B. After first week, plan was to establish base in Yalta, i.e., hotel. Thus day trips originate from Yalta and end there each day at base. This excellent arrangement. Unfortunately, my first base was totally unacceptable. Again, host decide what adequate. He decide expense should be minimal, with minimal consultation to me. He thus recommend accommodation at old Soviet sanitarium. I agreed, not knowing any other options, none were offered or discussed. This was huge error. The sanatorium was completely unacceptable, although it was cheap, about $23 a day. My guide decided to save me money, without discussing my wishes. This was not my desire. Again, decisions on my needs and wishes were made without my input, and were against my desire. The intent of guide was admirable, I feel no offence. But my input should of been solicited. The guide not know my wish and desire, but he not solicit my input, thus he erroneously choose badly. This again, big problem with tourist business in Crimea: you must know and respect desires of clients! You should not make decisions on their behalf yourself, without their input!

The next day I leave sanatorium. I was required to pay a full week in advance to stay at this facility, and no refund was given. This not matter to me. I depart with my partner to seek new facility. We receive excellent taxi service at minimal cost. We arrive at Lenin Square and search hotels. We find vacancy at all hotels. But I require internet access, and most hotels did not provide it. Bristol hotel provide Wi-Fi internet, and very good rate for accommodation. I was surprised this hotel, located at sea and promenade, give such a good deal at height of tourist season. They had vacancy for fine room and only $120 each night. I booked room for 7 days, it was perfect. Bristol was fine hotel, it had two good restaurants and fine swimming pool. Wi-Fi was perfect, I was able to conduct all necessary internet communication. And it was convenient, just a short walk to all activities on the waterfront promenade.
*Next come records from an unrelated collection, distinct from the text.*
Task: estimate the GGA-PBEsol result for a Te substitutional on Ir in CoSb2-type IrN2 (substitution level 1/16) (remark: doubtful: the moment doesn't fit the electron count, so bands are partly filled on this k-mesh).
Answer: calculated maximum gap around the Fermi energy 0.236 eV and calculated HOMO-LUMO energy gap ΔE_HL 0.000 eV

Task: estimate the r²SCAN+D3(BJ) result for the (100) face of Au2Ag in Cmcm, no. 63 (6.1 Å thick).
Answer: electron work function 4.80 eV

Task: estimate the MS0 result for Hf6RhSn2 in P-62m, no. 189.
Answer: density of electronic states g(E) within roughly 0.4 eV on either side of the Fermi level 0.812 states/eV per atom

Q: What does r²SCAN+SOC give for the (100) surface of Mg2Rh2Si in P4/mbm (6.1 Å film) (remark: doubtful: it includes the strain energy of another functional's geometry)?
A: The E_surf is 1.91 J m-2.

Q: What does GGA-PBEsol give for a Ti substitutional on vanadium (site 1 of 2) in V5MoSi2 in P-4m2, no. 115 (substitution level 1/20)?
A: The density of electronic states g(E) within roughly 0.4 eV on either side of the Fermi level is 1.089 states/eV per atom.

Q: What does BEEF-vdW give for an Ir substitutional on Si in Ta2Si in I4/mcm, no. 140 (substitution level 1/8)?
A: The density of electronic states g(E) within roughly 0.4 eV on either side of the Fermi level is 0.604 states/eV per atom.

Task: estimate the HISS result for Ta4CoAl in P4/mcc, no. 124.
Answer: density of electronic states g(E) within roughly 0.4 eV on either side of the Fermi level 0.536 states/eV per atom

Task: estimate the GGA-PBEsol result for the (11-20) surface of FeCo3Ni2 in P3m1 (4.9 Å film).
Answer: average nearest-neighbour interatomic distance 2.360 Å, film thickness measured between the outermost atomic centers 3.754 Å and shortest interatomic contact 2.341 Å

Q: What does vdW-DF give for Ni10PbSiAs2 in I4/mmm?
A: The density of electronic states g(E) within roughly 0.4 eV on either side of the Fermi level is 0.568 states/eV per atom.

Task: estimate the GW (G0W0@HSE06) result for SrMg5Se6 in C2/m, no. 12.
Answer: calculated energy gap 3.65 eV

Q: What does SOGGA give for a neutral Co monovacancy (next to 10 Co and 2 Ti) in TiCo8 in I4/mmm, no. 139 (27-site supercell, μ_Ti at the Ti-rich limit) (remark: doubtful: it includes the strain energy of another functional's geometry)?
A: The ΔE_f is 2.15 eV.

Task: estimate the HISS result for the (110) face of TiNb2CN2 in I4/mmm, no. 139 (6.5 Å thick).
Answer: electron work function 2.84 eV

Q: What does PET-OMat-S (machine-learned potential) give for the (100) face of CaGa3Al in I4mm, no. 107 (13.0 Å thick)?
A: The E_surf is 0.60 J m-2.

Task: estimate the r²SCAN result for the (110) face of NbAu4 in I4/m, no. 87 (13.5 Å thick).
Answer: electron work function 5.12 eV

Task: estimate the HSE06 result for a 2D slab of CaBi2O4 in R-3m, no. 166 (2L).
Answer: VBM depth below vacuum 4.87 eV

Q: What does GGA-PBEsol give for ordered Y2Sn0.5Si0.5S in I-4m2, no. 119?
A: The density of electronic states g(E) within roughly 0.4 eV on either side of the Fermi level is 0.294 states/eV per atom, the Hill shear modulus is 45.78 GPa, the isotropic Young's modulus in the Voigt–Reuss–Hill (VRH) scheme is 114.6 GPa, the ω_max(Γ) of the simulation cell is 289.5 cm^-1, the mixing energy relative to Y2SiS and Y2SnS in the I41/amd structure is 18.41 meV atom⁻¹ and the Poisson's ratio (Voigt–Reuss–Hill average) is 0.252.

Q: What does r²SCAN give for CsKNa2Te2 in P-3m1?
A: The V/N is 37.7 Å^3/atom.

Q: What does GGA-PBEsol give for neutral antisite Y on the Al sublattice (site 2 of 2) in Y5ScAl4 in P4/mmm, no. 123 (40-atom simulation cell, with respect to the elemental phases)?
A: The ΔE_f is 1.33 eV.

Q: What does r²SCAN give for a neutral B-on-Rh antisite in Ti2Rh6B in Fm-3m (36-atom cell)?
A: The density of electronic states g(E) within roughly 0.4 eV on either side of the Fermi level is 0.505 states/eV per atom.

Task: estimate the LDA result for the (101) face of Ba3Mg2 in P4/mmm, no. 123 (4.2 Å thick) (remark: doubtful: it includes the strain energy of another functional's geometry).
Answer: E_surf 0.69 J m-2

Task: estimate the MACE-MPA-0 (machine-learned potential) result for MnPdS2 in R-3m.
Answer: wavenumber of the lowest-lying optical phonon at the Brillouin zone centre (negative if imaginary) 91.80 cm^-1

Q: What does TASK give for a Sr substitutional on Cd in rock-salt CdO (substitution level 1/16) (remark: doubtful: the average over energy may be far from the value at the Fermi level itself, and can even change the other way)?
A: The density of electronic states g(E) within roughly 0.4 eV on either side of the Fermi level is 0.017 states/eV per atom.

Task: estimate the SOGGA result for the (100) surface of Ta4AlSi in I422 (6.2 Å film).
Answer: density of electronic states g(E) within roughly 0.2 eV on either side of the Fermi level 1.201 states/eV per atom

Task: estimate the GGA-PBEsol result for LaCu4Si2 in P2/m, no. 10.
Answer: density of electronic states g(E) within roughly 0.4 eV on either side of the Fermi level 0.339 states/eV per atom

I placed phone calls from hotel to USA. It was flawless. And very inexpensive. I also bought a Sim card and used a friend’s mobile phone in case of difficulty. Thankfully there was no difficulty, but phone was available. I was very impressed with ability to communicate via phone to USA, and also impressed with huge reliance Crimean people have via cell phones — it appeared everyone had one. My big disappointment was lack of internet connection. It was rare to find, and always I ask, only to find it not available. This certainly not acceptable to tourist clientele Crimea must attract.